## Task prompt
Find the line with "for CdHg2ZnS4 (P3m1).". Repeat it and each line after it, exactly, down to the end of the records below.

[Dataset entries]
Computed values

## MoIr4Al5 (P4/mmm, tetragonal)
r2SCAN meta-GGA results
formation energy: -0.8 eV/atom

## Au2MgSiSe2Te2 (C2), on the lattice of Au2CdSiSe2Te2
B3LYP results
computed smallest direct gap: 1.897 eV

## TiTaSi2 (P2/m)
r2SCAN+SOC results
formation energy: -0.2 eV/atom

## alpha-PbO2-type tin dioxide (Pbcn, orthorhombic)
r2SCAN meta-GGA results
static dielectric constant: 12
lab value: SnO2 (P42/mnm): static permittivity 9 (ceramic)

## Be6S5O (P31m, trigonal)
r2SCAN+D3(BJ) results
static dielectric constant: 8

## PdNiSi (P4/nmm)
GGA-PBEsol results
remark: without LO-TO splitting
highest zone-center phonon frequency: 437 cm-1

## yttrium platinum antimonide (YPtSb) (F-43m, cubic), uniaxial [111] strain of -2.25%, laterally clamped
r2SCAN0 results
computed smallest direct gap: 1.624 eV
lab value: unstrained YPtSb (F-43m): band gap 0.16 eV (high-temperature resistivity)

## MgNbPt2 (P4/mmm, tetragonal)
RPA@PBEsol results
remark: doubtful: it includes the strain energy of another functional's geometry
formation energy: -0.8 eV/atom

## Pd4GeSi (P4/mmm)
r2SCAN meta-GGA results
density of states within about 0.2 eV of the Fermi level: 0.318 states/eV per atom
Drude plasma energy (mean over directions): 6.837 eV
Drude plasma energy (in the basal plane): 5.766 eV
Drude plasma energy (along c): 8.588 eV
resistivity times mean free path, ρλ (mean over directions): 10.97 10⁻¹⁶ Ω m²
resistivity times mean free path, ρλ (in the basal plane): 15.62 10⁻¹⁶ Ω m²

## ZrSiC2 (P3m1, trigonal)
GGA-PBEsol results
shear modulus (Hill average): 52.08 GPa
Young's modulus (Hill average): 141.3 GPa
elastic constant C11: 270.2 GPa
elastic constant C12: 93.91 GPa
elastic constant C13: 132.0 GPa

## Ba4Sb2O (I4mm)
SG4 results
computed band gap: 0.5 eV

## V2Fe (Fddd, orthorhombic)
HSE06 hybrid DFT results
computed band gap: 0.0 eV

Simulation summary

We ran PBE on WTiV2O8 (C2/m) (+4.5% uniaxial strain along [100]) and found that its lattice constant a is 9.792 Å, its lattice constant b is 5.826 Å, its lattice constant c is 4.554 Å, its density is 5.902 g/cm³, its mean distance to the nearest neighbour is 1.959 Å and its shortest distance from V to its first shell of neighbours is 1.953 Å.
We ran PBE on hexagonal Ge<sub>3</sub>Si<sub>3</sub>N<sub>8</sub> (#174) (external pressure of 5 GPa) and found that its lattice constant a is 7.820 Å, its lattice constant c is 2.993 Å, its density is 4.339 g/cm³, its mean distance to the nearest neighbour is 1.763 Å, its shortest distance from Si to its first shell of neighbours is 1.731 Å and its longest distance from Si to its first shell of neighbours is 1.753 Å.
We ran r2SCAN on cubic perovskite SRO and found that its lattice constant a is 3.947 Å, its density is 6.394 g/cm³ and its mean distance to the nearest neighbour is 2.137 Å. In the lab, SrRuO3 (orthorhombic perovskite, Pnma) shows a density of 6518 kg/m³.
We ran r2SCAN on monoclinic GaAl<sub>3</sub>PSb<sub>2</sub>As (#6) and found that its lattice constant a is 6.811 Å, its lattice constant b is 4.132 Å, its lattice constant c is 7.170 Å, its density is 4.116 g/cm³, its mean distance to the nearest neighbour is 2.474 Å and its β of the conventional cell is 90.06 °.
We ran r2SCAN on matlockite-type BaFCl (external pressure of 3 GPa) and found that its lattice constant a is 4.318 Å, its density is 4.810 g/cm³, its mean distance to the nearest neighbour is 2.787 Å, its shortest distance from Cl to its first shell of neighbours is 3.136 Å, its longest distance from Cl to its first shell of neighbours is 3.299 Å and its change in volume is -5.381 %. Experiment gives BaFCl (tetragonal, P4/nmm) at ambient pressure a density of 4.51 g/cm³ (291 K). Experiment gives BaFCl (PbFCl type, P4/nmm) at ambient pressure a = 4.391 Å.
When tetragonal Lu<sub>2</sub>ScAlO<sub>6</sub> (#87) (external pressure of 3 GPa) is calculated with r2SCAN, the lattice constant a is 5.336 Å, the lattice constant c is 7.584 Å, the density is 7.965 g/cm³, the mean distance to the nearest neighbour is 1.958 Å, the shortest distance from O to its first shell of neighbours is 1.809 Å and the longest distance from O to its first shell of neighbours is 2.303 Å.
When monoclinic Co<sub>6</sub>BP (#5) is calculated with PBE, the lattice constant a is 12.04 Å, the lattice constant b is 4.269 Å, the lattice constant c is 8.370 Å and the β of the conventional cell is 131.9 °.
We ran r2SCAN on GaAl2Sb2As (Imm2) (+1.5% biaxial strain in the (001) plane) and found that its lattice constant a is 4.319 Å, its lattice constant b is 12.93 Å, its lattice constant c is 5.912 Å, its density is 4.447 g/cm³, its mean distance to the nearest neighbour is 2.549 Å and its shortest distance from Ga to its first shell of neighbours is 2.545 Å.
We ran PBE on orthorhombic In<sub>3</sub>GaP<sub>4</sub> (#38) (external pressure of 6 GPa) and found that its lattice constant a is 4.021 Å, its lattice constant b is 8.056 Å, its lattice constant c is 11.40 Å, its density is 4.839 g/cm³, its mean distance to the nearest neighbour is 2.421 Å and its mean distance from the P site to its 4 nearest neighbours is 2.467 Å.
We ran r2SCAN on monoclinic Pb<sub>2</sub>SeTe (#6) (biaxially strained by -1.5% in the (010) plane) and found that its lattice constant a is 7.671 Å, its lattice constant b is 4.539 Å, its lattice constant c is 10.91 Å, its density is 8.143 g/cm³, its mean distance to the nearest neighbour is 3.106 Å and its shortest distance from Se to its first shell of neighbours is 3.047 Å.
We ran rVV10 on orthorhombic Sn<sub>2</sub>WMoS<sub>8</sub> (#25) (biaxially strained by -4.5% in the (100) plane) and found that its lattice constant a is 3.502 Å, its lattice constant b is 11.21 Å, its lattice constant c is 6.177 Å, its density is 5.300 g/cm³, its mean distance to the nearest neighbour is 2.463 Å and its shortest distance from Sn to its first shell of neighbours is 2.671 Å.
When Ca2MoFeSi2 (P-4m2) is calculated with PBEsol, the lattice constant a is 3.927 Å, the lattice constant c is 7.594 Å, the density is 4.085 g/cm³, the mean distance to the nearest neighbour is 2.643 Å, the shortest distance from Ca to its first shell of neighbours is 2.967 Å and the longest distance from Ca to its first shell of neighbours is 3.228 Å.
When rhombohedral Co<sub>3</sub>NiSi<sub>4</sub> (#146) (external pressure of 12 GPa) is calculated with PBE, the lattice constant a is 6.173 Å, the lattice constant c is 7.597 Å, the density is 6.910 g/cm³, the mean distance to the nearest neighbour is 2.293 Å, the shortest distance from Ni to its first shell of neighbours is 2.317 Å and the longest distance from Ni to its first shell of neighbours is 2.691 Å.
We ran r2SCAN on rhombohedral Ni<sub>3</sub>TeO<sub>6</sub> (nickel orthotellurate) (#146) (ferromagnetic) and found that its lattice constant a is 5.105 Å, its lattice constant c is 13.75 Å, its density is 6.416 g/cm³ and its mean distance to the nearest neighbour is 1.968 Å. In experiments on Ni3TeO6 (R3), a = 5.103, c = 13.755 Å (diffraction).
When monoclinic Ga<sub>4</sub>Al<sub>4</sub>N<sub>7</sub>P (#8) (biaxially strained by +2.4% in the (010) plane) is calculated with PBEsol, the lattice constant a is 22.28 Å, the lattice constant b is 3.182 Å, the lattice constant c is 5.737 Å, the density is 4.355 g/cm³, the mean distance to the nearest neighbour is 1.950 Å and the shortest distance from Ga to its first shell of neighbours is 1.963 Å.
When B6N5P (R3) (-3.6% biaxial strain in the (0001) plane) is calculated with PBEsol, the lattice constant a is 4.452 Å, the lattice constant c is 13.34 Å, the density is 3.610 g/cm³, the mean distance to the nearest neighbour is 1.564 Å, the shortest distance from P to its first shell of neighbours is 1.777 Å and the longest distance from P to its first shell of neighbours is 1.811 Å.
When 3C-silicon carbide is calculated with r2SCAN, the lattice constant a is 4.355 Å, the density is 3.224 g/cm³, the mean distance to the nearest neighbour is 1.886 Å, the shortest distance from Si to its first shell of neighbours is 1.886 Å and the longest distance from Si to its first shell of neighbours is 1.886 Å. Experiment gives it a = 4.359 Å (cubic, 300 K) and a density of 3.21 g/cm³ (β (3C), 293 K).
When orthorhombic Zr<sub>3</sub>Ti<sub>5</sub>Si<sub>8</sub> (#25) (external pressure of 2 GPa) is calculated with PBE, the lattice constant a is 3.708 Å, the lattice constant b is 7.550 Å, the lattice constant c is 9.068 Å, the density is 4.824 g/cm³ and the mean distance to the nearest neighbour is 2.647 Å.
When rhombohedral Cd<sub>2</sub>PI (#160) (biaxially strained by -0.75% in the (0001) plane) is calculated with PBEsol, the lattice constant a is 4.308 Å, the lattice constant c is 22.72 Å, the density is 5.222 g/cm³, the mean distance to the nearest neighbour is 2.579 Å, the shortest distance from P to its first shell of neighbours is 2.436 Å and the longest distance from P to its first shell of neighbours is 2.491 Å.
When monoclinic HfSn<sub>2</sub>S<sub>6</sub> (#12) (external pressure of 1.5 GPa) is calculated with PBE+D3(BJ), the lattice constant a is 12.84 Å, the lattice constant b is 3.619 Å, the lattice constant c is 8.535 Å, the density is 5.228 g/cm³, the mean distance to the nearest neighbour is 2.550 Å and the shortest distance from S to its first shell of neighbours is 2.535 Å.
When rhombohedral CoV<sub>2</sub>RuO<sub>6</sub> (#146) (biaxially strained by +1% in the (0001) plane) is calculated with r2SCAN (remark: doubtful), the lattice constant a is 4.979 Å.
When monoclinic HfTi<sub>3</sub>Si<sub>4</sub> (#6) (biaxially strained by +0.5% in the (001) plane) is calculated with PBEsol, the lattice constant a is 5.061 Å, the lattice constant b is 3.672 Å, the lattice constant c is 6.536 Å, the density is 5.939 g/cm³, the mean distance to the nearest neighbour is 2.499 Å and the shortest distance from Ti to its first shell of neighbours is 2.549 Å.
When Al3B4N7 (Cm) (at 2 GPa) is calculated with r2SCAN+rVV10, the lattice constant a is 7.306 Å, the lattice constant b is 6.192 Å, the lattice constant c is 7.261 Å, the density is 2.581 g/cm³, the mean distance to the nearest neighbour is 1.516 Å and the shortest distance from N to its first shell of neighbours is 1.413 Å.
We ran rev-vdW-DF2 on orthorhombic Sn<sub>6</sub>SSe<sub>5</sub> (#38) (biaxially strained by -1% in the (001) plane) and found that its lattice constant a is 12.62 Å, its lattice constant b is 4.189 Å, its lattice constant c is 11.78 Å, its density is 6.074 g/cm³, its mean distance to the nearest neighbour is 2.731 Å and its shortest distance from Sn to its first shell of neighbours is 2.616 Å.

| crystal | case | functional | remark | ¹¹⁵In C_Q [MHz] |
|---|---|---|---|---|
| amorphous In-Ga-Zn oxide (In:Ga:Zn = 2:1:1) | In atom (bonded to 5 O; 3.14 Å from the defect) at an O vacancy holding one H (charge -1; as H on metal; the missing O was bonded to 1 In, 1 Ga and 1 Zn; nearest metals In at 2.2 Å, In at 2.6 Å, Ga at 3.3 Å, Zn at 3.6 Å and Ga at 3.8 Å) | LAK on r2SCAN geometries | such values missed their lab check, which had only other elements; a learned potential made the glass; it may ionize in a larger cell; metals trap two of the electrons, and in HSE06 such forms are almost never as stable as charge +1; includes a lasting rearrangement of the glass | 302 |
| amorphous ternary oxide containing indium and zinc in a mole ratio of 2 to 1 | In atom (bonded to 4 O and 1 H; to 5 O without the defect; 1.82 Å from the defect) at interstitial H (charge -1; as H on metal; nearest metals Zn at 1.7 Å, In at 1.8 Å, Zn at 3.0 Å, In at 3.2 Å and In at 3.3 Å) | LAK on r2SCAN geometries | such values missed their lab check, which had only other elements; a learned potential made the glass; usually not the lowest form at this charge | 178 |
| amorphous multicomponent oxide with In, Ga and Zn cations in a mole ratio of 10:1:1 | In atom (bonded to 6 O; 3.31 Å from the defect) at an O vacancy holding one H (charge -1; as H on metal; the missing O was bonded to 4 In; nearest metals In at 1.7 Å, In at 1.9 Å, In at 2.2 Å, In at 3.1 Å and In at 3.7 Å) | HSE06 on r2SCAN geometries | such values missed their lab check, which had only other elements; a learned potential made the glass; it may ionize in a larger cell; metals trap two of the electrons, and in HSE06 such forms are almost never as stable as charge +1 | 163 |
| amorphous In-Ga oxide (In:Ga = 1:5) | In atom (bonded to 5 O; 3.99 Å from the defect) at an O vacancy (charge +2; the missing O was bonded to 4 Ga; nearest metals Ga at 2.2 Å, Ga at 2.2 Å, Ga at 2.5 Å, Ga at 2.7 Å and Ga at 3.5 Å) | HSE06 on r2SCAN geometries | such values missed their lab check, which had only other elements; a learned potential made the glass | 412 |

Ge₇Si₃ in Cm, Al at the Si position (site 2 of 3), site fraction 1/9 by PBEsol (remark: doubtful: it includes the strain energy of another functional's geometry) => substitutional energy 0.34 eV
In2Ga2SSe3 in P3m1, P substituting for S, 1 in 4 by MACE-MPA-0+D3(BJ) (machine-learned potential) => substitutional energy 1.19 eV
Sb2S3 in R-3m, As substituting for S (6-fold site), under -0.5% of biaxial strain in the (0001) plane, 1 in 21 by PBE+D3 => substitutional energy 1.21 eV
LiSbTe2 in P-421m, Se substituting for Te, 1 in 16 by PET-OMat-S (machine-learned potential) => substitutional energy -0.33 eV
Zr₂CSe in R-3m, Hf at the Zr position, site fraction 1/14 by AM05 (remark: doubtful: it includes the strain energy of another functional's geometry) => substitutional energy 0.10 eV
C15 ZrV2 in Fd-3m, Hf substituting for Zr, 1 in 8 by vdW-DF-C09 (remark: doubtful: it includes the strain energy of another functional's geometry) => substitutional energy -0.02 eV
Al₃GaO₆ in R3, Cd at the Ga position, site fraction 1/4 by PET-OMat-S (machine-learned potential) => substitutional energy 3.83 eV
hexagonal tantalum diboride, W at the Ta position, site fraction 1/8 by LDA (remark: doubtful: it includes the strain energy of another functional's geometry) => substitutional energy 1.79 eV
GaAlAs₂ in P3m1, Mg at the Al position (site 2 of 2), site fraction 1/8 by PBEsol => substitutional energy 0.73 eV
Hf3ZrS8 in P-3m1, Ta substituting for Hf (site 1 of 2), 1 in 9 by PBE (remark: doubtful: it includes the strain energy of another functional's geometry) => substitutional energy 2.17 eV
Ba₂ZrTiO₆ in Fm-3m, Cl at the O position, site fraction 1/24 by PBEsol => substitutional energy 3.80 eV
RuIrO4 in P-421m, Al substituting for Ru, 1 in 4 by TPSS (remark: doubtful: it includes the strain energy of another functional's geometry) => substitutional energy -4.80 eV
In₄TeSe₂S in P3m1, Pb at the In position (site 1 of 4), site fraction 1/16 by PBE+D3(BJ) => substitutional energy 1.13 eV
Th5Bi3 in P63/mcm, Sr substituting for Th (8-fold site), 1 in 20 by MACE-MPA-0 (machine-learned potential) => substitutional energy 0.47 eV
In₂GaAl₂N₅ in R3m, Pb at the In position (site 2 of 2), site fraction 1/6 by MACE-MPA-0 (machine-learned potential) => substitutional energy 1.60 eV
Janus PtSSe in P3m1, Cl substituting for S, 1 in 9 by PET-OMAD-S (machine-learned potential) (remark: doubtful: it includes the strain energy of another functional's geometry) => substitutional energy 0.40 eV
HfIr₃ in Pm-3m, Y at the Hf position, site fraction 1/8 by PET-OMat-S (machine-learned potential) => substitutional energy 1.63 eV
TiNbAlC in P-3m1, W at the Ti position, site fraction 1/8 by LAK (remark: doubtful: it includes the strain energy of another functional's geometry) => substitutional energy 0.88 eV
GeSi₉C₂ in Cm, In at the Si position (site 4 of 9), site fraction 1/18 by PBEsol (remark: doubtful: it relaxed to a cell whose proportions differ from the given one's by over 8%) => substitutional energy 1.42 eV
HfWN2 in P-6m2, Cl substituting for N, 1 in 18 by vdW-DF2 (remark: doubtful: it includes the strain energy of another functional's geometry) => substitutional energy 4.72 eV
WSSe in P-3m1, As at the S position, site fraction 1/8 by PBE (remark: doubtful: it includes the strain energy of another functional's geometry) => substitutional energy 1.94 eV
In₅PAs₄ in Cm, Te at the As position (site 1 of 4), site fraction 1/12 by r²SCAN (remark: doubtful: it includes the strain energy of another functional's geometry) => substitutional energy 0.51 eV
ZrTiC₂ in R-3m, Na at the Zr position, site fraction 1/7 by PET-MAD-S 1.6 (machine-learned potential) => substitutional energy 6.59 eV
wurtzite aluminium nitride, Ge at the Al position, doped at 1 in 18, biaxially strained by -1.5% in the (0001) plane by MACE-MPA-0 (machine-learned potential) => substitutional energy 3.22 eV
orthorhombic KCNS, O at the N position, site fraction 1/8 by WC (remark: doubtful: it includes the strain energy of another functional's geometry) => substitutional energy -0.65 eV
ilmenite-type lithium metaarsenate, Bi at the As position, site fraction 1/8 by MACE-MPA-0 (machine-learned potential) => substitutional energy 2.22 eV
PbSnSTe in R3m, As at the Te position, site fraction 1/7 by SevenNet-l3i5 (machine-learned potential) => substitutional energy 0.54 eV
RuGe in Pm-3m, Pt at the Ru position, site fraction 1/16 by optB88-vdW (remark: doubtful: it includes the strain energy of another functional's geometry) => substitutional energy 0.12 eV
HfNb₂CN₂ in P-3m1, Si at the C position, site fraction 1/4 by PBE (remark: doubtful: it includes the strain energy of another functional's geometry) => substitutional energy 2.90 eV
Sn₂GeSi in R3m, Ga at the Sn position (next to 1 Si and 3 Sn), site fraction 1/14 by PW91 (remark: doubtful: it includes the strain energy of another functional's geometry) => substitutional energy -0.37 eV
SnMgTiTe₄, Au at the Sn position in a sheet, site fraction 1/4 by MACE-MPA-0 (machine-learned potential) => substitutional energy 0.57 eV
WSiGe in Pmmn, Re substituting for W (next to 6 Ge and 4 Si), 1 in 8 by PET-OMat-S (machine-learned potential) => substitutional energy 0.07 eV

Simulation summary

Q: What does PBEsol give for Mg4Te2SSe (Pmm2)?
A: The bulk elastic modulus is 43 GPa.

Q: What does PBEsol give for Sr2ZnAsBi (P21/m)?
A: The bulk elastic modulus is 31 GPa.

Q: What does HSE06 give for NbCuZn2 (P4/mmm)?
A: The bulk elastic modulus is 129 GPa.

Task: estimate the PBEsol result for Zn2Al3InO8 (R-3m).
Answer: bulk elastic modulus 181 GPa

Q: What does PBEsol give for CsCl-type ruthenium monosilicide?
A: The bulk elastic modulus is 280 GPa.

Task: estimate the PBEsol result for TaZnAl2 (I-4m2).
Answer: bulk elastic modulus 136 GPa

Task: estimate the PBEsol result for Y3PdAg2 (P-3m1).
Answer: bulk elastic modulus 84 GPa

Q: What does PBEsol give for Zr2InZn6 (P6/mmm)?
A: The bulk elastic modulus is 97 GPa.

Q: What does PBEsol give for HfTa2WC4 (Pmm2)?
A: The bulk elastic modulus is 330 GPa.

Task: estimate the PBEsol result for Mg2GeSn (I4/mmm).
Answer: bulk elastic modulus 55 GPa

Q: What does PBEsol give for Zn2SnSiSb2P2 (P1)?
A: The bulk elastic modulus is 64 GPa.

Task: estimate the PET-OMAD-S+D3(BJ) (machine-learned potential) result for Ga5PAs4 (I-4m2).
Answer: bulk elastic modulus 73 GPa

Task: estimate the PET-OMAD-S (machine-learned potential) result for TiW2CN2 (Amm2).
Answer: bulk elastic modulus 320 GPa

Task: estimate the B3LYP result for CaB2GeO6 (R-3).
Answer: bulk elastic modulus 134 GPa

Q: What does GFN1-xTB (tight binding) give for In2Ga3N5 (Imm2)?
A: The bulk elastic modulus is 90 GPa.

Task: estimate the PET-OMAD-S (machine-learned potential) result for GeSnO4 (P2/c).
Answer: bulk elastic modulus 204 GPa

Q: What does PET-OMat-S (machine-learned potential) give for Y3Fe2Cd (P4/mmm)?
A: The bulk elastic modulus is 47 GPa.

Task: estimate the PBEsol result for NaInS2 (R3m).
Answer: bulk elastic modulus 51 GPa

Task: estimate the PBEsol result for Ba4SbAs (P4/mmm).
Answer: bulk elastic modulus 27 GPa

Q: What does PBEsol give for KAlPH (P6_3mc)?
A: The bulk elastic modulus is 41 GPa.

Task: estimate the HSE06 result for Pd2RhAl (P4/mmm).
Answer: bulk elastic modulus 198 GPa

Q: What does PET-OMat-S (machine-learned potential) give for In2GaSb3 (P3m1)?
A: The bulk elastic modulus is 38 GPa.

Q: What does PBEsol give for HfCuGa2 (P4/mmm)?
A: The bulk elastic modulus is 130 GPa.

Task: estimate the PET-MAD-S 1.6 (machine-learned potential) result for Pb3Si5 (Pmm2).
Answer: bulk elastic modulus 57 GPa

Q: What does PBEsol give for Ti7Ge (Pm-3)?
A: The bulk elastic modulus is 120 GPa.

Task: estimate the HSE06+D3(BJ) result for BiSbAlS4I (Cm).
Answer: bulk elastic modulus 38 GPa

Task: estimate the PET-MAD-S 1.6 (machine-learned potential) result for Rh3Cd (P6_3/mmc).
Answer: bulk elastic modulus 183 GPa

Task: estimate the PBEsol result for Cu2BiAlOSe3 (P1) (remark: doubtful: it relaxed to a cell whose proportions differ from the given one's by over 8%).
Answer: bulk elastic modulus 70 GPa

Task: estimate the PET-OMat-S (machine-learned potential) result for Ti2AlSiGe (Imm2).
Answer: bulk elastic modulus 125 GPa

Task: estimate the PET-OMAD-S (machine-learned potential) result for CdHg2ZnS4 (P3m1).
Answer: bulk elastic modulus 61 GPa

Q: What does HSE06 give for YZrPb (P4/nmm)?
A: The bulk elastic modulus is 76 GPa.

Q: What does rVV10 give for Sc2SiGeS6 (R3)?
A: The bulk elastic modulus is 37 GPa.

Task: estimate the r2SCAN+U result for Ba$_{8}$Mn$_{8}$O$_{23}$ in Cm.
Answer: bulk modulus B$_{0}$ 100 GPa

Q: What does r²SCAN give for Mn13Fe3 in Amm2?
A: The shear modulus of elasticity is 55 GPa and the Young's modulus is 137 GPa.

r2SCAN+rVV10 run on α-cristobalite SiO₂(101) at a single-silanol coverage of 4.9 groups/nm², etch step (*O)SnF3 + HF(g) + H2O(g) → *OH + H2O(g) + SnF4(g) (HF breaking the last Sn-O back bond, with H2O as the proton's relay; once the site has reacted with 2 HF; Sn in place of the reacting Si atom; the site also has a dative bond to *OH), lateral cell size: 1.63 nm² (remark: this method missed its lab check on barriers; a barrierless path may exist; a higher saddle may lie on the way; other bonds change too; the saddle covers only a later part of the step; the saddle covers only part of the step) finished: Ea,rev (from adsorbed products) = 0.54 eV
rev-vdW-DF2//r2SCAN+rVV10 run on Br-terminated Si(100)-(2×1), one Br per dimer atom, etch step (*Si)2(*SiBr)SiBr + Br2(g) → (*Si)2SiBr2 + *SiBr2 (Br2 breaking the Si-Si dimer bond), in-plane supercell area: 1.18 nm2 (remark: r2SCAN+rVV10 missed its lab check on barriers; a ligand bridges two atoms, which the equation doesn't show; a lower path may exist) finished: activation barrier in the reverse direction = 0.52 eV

## Completed task
Task: estimate the PET-OMAD-S (machine-learned potential) result for CdHg2ZnS4 (P3m1).
Answer: bulk elastic modulus 61 GPa

Q: What does HSE06 give for YZrPb (P4/nmm)?
A: The bulk elastic modulus is 76 GPa.

Q: What does rVV10 give for Sc2SiGeS6 (R3)?
A: The bulk elastic modulus is 37 GPa.

Task: estimate the r2SCAN+U result for Ba$_{8}$Mn$_{8}$O$_{23}$ in Cm.
Answer: bulk modulus B$_{0}$ 100 GPa

Q: What does r²SCAN give for Mn13Fe3 in Amm2?
A: The shear modulus of elasticity is 55 GPa and the Young's modulus is 137 GPa.

r2SCAN+rVV10 run on α-cristobalite SiO₂(101) at a single-silanol coverage of 4.9 groups/nm², etch step (*O)SnF3 + HF(g) + H2O(g) → *OH + H2O(g) + SnF4(g) (HF breaking the last Sn-O back bond, with H2O as the proton's relay; once the site has reacted with 2 HF; Sn in place of the reacting Si atom; the site also has a dative bond to *OH), lateral cell size: 1.63 nm² (remark: this method missed its lab check on barriers; a barrierless path may exist; a higher saddle may lie on the way; other bonds change too; the saddle covers only a later part of the step; the saddle covers only part of the step) finished: Ea,rev (from adsorbed products) = 0.54 eV
rev-vdW-DF2//r2SCAN+rVV10 run on Br-terminated Si(100)-(2×1), one Br per dimer atom, etch step (*Si)2(*SiBr)SiBr + Br2(g) → (*Si)2SiBr2 + *SiBr2 (Br2 breaking the Si-Si dimer bond), in-plane supercell area: 1.18 nm2 (remark: r2SCAN+rVV10 missed its lab check on barriers; a ligand bridges two atoms, which the equation doesn't show; a lower path may exist) finished: activation barrier in the reverse direction = 0.52 eV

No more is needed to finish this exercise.